### SOURCE DOCUMENT
Content starts
Tue | Nov 30, 2021

EDITORIAL - Apply private-sector reporting standards to govt firms

Published:Friday | June 13, 2014 | 12:00 AM

The focus has been on the part of Sandrea Falconer's statement about the Cabinet's instruction to government companies and public bodies that they spend less on the production of their annual accounts.

So, we expect the gloss to be out, as well as the expensively choreographed photographs of board members and CEO. Which is good, especially in these times of economic austerity, when the central government has slashed spending and asked public-sector employees to take a freeze on their wages.

For, as Ms Falconer, the de facto information minister, said, what is required is not "the gloss and full photo shoot", but the information contained in the documents.

"The Cabinet emphasised the need for transparency and good governance as well as the efficient use of resources in the production of annual reports," she said. On this, the Government has our full support, except that we would add timeliness as another important criterion of the process.

Indeed, as our correspondent, AC Count, has been pointing out over several weeks, delays in the publication of the annual accounts of state-owned companies and agencies are a major obstacle to the analysis of their performance. And, we might add, to judging the quality of their management and overall governance. Indeed, late, incomplete and absent financial reports are an easy way to hide poor performance and, perhaps, fiduciary irresponsibility - to the cost of taxpayers.

We, of course, make no specific accusation about any particular agency, for as AC Count has been noting in his articles, the problem of late annual reports by public agencies is widespread. Neither are they tabled in Parliament or available to the public, even when - like the Urban Development Corporation (UDC) - the agencies or departments control many billions of dollars worth of taxpayers' assets and, as the UDC does, declare their commitment to "conduct our business in a transparent manner, while assuming responsibility for our actions and communicating openly and regularly with our clients and stakeholders".
Content ends
### EXERCISE
According to the editorial on reporting standards for government firms, which criterion would its writers add to those the Cabinet emphasised for producing annual reports?

### EXCERPTED DATA
Content starts
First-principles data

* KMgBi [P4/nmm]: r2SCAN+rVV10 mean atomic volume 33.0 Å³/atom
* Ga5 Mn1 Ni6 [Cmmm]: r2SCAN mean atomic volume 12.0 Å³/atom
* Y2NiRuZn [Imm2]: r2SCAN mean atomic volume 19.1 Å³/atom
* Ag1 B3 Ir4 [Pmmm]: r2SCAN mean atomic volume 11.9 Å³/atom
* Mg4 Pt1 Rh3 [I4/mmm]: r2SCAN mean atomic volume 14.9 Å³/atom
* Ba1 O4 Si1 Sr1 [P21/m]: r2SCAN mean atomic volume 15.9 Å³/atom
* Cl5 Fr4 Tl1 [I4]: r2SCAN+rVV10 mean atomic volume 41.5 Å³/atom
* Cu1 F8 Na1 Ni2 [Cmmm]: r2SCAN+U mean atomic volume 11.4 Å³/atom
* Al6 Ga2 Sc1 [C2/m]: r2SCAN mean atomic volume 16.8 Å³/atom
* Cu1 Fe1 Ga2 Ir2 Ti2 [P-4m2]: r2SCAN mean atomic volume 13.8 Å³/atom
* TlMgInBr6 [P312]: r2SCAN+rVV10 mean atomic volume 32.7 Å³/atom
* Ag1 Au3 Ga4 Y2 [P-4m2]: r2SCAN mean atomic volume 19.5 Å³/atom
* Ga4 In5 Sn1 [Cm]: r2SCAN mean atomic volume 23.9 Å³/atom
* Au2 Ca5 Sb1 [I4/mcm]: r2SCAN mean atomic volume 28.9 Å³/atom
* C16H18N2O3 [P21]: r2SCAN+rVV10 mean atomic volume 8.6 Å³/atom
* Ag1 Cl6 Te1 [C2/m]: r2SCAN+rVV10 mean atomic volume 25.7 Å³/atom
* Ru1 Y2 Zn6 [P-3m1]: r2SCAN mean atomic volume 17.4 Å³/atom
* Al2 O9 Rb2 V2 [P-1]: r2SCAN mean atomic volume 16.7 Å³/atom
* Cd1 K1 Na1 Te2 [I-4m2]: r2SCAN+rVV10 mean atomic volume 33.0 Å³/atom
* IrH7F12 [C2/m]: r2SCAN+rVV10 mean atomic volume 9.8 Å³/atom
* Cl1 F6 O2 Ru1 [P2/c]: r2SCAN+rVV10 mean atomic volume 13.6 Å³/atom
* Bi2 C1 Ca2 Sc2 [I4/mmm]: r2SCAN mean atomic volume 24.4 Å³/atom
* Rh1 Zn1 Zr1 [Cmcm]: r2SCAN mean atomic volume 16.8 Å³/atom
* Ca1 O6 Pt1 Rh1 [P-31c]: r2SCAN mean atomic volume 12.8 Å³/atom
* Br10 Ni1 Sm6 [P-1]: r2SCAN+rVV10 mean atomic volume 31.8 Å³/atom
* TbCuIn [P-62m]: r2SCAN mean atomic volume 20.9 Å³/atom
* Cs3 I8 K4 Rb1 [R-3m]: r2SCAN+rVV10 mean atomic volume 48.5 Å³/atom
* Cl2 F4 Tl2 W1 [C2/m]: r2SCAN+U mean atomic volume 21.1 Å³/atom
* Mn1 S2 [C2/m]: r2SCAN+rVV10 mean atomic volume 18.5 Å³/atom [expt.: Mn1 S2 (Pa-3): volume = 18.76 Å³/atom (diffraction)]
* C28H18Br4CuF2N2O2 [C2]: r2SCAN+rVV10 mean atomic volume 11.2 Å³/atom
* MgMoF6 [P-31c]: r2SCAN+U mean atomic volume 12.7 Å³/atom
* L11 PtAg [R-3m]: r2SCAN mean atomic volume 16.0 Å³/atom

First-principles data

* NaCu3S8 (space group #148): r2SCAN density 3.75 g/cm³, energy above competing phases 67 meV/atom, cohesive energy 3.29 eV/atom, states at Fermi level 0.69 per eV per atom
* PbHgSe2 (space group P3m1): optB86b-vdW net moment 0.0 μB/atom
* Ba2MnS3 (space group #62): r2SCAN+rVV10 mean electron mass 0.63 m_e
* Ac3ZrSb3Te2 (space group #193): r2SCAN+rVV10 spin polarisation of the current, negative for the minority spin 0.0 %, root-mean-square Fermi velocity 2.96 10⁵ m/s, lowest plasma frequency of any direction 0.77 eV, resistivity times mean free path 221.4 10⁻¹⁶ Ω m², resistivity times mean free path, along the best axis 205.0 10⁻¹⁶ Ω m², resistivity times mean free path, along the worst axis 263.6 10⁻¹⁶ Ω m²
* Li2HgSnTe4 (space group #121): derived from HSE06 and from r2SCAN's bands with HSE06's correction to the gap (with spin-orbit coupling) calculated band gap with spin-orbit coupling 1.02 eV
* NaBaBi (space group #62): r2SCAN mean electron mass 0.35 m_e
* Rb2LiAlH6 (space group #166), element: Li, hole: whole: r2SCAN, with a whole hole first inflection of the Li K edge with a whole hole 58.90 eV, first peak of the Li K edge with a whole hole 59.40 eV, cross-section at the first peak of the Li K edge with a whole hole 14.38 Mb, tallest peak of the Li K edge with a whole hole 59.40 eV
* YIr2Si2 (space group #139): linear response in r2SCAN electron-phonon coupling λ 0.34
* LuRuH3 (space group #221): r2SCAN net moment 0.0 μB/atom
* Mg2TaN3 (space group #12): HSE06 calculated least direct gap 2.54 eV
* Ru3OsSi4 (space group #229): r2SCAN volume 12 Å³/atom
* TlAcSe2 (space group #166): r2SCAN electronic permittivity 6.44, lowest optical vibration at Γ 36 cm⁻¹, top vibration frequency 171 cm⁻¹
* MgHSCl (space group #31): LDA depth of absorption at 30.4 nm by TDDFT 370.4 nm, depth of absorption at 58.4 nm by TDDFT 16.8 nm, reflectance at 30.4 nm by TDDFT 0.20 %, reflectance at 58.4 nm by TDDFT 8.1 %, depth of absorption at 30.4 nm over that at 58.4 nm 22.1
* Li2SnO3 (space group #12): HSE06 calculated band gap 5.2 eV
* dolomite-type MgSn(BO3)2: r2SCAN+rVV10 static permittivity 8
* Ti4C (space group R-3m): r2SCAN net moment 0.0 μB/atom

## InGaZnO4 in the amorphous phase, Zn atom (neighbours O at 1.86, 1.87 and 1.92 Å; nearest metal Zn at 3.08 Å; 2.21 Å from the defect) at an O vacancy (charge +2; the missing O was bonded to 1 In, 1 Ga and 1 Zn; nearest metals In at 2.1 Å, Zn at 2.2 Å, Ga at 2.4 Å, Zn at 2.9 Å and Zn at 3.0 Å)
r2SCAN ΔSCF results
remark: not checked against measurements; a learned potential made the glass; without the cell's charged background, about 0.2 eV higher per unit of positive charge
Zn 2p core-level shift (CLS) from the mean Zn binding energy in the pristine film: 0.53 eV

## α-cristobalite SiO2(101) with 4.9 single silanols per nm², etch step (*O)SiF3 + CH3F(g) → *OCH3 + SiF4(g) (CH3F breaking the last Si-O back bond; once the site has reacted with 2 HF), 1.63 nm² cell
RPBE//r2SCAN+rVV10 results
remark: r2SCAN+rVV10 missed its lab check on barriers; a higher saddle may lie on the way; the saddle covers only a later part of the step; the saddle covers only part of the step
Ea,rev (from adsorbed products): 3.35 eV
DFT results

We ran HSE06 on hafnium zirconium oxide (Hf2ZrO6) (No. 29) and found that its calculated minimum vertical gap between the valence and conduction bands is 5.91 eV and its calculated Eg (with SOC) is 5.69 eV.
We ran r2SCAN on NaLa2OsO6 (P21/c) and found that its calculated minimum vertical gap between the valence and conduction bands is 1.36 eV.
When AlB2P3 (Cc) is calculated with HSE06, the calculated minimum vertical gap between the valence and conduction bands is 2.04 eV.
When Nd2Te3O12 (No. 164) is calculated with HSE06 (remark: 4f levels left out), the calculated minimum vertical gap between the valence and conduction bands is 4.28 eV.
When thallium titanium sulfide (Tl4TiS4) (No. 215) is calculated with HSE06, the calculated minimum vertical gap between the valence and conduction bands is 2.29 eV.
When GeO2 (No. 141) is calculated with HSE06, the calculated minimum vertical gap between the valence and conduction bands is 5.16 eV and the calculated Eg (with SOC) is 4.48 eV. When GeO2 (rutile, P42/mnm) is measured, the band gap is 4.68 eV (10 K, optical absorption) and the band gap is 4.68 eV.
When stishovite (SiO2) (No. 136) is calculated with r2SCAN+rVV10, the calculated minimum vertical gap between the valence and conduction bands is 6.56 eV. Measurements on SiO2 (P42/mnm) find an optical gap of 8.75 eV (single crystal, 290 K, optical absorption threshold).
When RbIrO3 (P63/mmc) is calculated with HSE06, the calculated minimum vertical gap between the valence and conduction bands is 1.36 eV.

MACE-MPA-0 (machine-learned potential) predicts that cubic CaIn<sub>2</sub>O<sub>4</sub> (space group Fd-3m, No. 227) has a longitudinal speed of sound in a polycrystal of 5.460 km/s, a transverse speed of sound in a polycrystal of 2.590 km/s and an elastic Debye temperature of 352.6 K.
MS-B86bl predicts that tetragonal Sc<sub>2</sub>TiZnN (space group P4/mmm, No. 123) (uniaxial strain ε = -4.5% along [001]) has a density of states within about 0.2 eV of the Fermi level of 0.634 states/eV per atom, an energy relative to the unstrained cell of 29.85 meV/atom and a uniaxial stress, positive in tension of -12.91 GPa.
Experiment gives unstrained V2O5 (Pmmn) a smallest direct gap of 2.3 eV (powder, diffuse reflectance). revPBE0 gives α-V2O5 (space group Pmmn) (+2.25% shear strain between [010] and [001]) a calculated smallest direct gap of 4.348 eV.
Content ends
### YOUR SOLUTION
Timeliness.